◆ Try it ◆
Of all the lines below, output only those starting at the one with "r2SCAN run on" and ending at the one with "We ran DFT (PBEsol)", both ends included, exactly as written.

◆ Dataset ◆
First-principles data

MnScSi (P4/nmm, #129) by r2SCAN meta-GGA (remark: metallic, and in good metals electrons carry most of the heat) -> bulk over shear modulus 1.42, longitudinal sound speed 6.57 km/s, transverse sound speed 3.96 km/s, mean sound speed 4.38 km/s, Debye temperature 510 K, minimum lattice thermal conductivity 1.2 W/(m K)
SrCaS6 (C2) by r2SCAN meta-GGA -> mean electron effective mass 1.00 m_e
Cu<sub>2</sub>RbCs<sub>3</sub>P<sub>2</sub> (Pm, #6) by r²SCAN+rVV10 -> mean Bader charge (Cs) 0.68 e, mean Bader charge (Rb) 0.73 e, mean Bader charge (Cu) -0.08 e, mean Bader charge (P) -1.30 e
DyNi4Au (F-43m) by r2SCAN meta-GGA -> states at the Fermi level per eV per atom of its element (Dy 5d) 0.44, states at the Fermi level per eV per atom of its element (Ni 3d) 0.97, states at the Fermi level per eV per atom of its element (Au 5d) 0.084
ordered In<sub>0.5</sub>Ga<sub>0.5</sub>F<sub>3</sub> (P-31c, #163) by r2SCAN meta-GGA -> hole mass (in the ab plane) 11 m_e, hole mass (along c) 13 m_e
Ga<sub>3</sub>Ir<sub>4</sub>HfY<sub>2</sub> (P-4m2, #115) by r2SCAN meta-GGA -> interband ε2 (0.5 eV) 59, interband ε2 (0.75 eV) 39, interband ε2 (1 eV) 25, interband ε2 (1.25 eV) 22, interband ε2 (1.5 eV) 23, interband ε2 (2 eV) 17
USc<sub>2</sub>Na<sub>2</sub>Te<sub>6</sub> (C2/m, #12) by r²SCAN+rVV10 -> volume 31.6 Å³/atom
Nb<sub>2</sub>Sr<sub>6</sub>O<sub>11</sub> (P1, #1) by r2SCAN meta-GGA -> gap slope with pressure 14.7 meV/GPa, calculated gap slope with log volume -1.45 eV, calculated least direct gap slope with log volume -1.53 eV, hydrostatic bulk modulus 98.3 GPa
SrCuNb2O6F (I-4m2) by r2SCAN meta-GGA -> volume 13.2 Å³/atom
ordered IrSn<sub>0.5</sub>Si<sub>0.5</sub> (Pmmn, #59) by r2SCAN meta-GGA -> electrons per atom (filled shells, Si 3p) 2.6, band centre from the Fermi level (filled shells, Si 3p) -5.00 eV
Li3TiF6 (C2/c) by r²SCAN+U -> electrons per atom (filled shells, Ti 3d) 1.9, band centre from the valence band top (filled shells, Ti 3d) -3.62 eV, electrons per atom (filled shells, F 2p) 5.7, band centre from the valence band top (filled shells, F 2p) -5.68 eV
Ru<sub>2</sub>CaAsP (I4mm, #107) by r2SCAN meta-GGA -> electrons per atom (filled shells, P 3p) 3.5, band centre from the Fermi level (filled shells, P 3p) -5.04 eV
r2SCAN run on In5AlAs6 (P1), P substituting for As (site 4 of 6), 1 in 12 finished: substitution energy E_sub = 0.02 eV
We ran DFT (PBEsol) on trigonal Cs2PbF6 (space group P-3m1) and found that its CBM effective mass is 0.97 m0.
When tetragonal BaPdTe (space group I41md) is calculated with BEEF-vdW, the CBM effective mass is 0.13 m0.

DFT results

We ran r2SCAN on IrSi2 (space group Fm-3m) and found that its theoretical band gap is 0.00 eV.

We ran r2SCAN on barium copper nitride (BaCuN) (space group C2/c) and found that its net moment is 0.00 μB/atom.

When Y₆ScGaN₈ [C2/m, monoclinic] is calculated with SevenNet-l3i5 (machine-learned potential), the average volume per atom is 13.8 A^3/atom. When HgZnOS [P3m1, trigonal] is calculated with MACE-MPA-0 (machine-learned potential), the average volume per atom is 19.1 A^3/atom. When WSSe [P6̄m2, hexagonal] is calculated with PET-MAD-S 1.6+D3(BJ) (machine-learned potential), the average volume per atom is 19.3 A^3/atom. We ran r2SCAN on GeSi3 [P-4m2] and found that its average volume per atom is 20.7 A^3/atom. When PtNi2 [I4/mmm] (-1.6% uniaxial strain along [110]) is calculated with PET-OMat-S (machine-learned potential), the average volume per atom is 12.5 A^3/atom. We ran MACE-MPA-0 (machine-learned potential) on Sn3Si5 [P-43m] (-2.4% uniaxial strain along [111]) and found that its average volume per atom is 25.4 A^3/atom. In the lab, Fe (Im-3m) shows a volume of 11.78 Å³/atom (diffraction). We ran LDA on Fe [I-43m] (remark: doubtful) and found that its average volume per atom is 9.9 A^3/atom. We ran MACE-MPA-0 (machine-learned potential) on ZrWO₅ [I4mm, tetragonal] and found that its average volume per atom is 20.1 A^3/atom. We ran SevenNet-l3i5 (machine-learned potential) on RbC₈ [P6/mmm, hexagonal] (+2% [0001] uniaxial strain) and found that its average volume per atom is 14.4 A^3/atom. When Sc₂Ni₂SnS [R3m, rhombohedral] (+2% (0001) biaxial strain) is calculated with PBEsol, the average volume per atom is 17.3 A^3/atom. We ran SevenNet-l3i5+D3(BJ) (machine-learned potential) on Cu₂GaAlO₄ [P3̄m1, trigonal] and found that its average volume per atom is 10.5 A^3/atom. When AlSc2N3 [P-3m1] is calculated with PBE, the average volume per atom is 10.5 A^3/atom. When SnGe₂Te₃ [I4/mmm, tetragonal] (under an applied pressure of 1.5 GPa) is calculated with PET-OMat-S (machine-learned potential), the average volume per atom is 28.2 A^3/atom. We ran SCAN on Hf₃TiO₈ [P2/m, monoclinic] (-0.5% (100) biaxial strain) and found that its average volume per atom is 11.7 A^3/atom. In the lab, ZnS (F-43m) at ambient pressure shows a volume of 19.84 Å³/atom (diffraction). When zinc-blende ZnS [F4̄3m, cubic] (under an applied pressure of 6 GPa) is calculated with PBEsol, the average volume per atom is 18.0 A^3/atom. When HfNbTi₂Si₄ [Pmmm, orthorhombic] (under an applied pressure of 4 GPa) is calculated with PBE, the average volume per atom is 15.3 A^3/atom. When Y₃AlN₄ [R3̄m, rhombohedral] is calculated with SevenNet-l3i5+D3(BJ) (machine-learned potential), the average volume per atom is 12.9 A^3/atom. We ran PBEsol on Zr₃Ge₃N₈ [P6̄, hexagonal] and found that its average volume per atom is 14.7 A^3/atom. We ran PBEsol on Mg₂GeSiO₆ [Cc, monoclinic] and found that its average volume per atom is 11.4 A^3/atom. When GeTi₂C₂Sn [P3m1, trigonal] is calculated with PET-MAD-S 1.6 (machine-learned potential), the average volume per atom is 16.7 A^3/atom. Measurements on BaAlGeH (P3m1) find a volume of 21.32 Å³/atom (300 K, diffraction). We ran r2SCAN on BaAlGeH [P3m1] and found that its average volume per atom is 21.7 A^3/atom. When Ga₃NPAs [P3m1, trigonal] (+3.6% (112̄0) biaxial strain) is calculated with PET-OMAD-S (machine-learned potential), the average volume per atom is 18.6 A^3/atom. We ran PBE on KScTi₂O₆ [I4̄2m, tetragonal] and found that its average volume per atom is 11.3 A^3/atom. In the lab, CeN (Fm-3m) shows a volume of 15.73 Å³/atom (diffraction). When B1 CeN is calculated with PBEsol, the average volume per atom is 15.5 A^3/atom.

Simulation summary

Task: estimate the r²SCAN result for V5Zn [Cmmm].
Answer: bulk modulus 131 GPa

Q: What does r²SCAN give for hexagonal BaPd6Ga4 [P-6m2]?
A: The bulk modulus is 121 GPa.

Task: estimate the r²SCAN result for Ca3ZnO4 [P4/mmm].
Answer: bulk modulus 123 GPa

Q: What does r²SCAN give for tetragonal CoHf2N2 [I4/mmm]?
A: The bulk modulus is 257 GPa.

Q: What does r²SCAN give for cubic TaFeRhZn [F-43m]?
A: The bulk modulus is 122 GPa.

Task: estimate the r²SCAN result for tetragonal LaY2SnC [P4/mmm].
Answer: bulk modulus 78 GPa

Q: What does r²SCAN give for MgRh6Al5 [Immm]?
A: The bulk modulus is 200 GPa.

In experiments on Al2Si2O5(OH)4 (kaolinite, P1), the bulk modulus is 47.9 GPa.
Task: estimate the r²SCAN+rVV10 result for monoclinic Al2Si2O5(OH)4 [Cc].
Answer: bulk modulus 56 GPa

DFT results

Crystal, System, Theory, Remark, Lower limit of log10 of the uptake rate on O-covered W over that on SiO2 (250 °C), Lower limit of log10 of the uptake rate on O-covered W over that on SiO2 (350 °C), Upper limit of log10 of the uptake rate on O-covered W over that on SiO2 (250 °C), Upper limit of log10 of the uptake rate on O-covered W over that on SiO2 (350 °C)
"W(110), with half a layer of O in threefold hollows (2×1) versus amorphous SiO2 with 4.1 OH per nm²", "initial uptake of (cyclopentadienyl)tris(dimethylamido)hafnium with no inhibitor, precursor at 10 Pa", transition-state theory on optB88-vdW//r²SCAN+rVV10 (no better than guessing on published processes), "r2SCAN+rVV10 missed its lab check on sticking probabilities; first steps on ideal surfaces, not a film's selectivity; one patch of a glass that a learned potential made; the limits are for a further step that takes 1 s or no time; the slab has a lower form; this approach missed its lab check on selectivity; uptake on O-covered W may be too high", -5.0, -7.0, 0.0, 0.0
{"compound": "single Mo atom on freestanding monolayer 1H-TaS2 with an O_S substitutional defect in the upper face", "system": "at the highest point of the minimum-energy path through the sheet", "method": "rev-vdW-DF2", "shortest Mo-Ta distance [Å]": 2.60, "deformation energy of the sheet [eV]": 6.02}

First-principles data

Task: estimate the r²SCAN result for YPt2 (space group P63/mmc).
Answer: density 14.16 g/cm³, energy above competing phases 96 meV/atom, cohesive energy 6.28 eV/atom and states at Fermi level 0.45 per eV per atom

◆ Solved exercise ◆
r2SCAN run on In5AlAs6 (P1), P substituting for As (site 4 of 6), 1 in 12 finished: substitution energy E_sub = 0.02 eV
We ran DFT (PBEsol) on trigonal Cs2PbF6 (space group P-3m1) and found that its CBM effective mass is 0.97 m0.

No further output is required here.